The Code of Honor worked only in its unwritten form and under several conditions:
- only at the very beginning of the game, roughly beta 1+2+3
- no mods (because the “not coded Code” was actually enforced by the players… what nowadays mods would call an illegal alliance)
- no coded Coded/no written form: for as long as it was a kind of ongoing consensus within the player community it needed no writing down and after it wasn’t an ongoing consensus anylonger writing it down didn’t help it neither
The name “Code of Honor” was trouble from the start. “Honor” is a stupid empty word normally used by politicians or kings to convince other people to fight and die for them, to convince people to do something they would usully rather do not.

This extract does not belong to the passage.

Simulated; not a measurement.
{"formula": "Pb2(BO3)Br", "space_group": "P321", "property": "point defect", "of": {"defect": "Be on B's site"}, "method": {"name": "DD-RSH-CAM supercell at one k-point, with the atoms held where r²SCAN left them after a search in PBEsol, and corrected for its size", "program": "VASP 6.6.1, with our DFT code for the band gap and the permittivities, and pydefect 0.10.1 for the correction", "known_error": "Four deep acceptors' levels were 0.4 to 1.2 eV deeper than measured."}, "notes": ["Charges from +1 to −1 were calculated, in a supercell of 56 atoms whose images lie 10.0 Å apart. There, at one mean-value k-point, away from Γ, VASP relaxed nine defect structures with PBEsol, and then, with r²SCAN, the best at each charge that the defect held. A relaxation stops, often at its first step in the second functional, once it is predicted to gain under 4 meV more in the first or 8 meV in the second, and that gain is counted. One that runs out of steps may have up to 50 meV left. The size correction (after Kumagai and Oba) uses a static permittivity of 10.9 to 14.5 by axis.", "Only the nearest neighbours are listed, so longer bonds may be left out.", "In our tests on nine oxides of Zn, Cd or main-group metals, DD-RSH-CAM's gap was always wider than the measured one, by 0.7 eV on average. So this gap may be too wide, and levels may lie nearer one edge or both than is given.", "The remaining notes are on the crystal's structure and ground state.", "The gap in r²SCAN is typically 20 to 30% too narrow, by our tests.", "With spin–orbit coupling a gap in r²SCAN is usually too narrow, so it needn't be nearer the real one than the gap without."], "caution": "Some of these results are doubtful; see the notes after them.", "values": {"host_band_gap_eV": 5.26, "stable_charges": [0, -1], "further_charges_may_be_stable": true, "transition_levels": [{"charges": "0/-1", "above_valence_band_eV": 1.07, "below_conduction_band_eV": 4.19}]}, "structure": {"cell": {"a": 4.99, "c": 6.79}, "sites": [["Pb", "2d", "1/3", "2/3", 0.21], ["B", "1a", 0, 0, 0], ["O", "3e", 0.7238, 0, 0], ["Br", "1b", 0, 0, 0.5]], "relaxed_in": "r²SCAN", "starting_structure": "a calculated one from the Open Quantum Materials Database"}, "ground_state": {"method": "r²SCAN", "program": "our DFT code", "energy_above_hull_meV_per_atom": 0, "magnetic_order": "none"}, "notes_on_the_results": {"notes": ["VASP then ran DD-RSH-CAM on two of the defect's structures and on the perfect cell, with the atoms held. Those are the states that were stable in r²SCAN or might become so, and the hybrid hasn't tested any other charge. The valence-band top is the perfect cell's highest level, moved by r²SCAN's step from its k-point to the true top, and the gap of 5.3 eV is DD-RSH-CAM's by our DFT code. These values leave out spin–orbit coupling, which narrows the ground state's gap by 0.37 eV. DD-RSH-CAM's share of exact exchange falls from 100% at short range to 25% at long range, which is the inverse of the crystal's electronic permittivity, and is half way between at 0.4 Å.", "As the Fermi level rises through the gap, the defect's charge goes from 0 to −1. (0/−1) lies 1.07 eV above the valence-band top and 4.19 eV below the conduction-band bottom. No positive state was found to be stable in the gap (but no starting structure put a second hole into the first one's distortion).", "Counting from the valence-band top, the study from r²SCAN's energies, in HSE06's gap of 4.3 eV, has (0/−1) at 0.81 eV. That puts (0/−1) 3.48 eV below HSE06's conduction-band bottom. That study's energy at a charge of 0 isn't plain r²SCAN's, whose self-interaction tends to spread a carrier. The trapped hole's energy is taken from its orbital, as calculated in the same structure without that carrier.", "At a charge of −1, it has 3 O at 1.53 Å, where B had 3 O at 1.38 Å. At a charge of 0, with one unpaired electron and 76% of the atoms' spin on one Pb, one O and two Br, it has 3 O at 1.52 to 1.55 Å, where B had 3 O at 1.38 Å.", "At a charge of 0, DD-RSH-CAM leaves a force of 0.8 eV/Å, net of any in the perfect cell, on an atom, so that state might gain up to some tenths of an eV by relaxing. With self-interaction taken out, the study in r²SCAN traps a hole 0.81 eV from the valence-band top, at a charge of 0. Methods can differ by half an eV or more on such a carrier, even on one structure."]}, "run_times": {"this_property": ["Our DFT code, r²SCAN DFPT permittivity and Born charges with their ground state (7 atoms, 100 k-points, further k-points of its own for the field's response): 19 s on 4 vCPUs (AMD EPYC).", "Our DFT code, RPA@r²SCAN dielectric matrix at one q-point with its ground state (7 atoms, 9 k-points, 1,314 empty bands, 150 eV screening cutoff): 35 s on 16 vCPUs (Intel Xeon).", "Our DFT code, DD-RSH-CAM single point (7 atoms, 36 k-points): 10 s on 16 vCPUs (AMD EPYC).", "Our DFT code, DD-RSH-CAM's screened stand-in single point with band energies (7 atoms, 36 k-points, bands at 1 k-point): 19 s on 16 vCPUs (AMD EPYC).", "Our DFT code, r²SCAN single point, 2 runs (7 atoms): 6 s (100 k-points) and 17 s (288 k-points) on 4 vCPUs.", "Our DFT code, HSE06 single point with band energies (7 atoms, 36 k-points, bands at 1 k-point): 14 s on 16 vCPUs (AMD EPYC).", "Our DFT code, r²SCAN single point with band energies (7 atoms, 144 k-points, bands at 4 k-points): 11 s on 4 vCPUs (Intel Xeon).", "Our DFT code, r²SCAN DFPT Γ-point phonons, permittivity and Born charges with their ground state (7 atoms, 100 k-points, further k-points of its own for the field's response): 33 s on 16 vCPUs (Intel Xeon).", "pydefect, finite-size charge corrections, 16 runs: 2 to 7 s each on 4 vCPUs (AMD EPYC), summing to 60 s.", "Its runs, timed or not, include those on the perfect crystal, and the semilocal search for the defect's structures."]}}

At the beginning of IC quite a big group of individual players had come from another big online game: Utopia… the 2 programers of IC, too. While the programers had in mind that a better game would need a map, and right they were, for many players it were the huge alliances and the kind of farming going on in Utopia which they had fled and took away their fun of playing. So it was kind of a weird player community at the start, one who was strongly opposed to huge alliances and one that thought that it was also the players’ responsibility to keep the game “balanced” and to support some ways of playing while trying to keep out or ban other ways of playing.
Probably it was a good part this shared feeling of Utopia refugees which bound together the early IC-players and the programers: It was like founding a new colony to start over and make everything better. Additionally this made IC a lot more “our” game than any other game could had been and was, I guess, one of the main reasons why the betas were so glorious and distinct to the later time and game… besides of the thrill of the new, of course.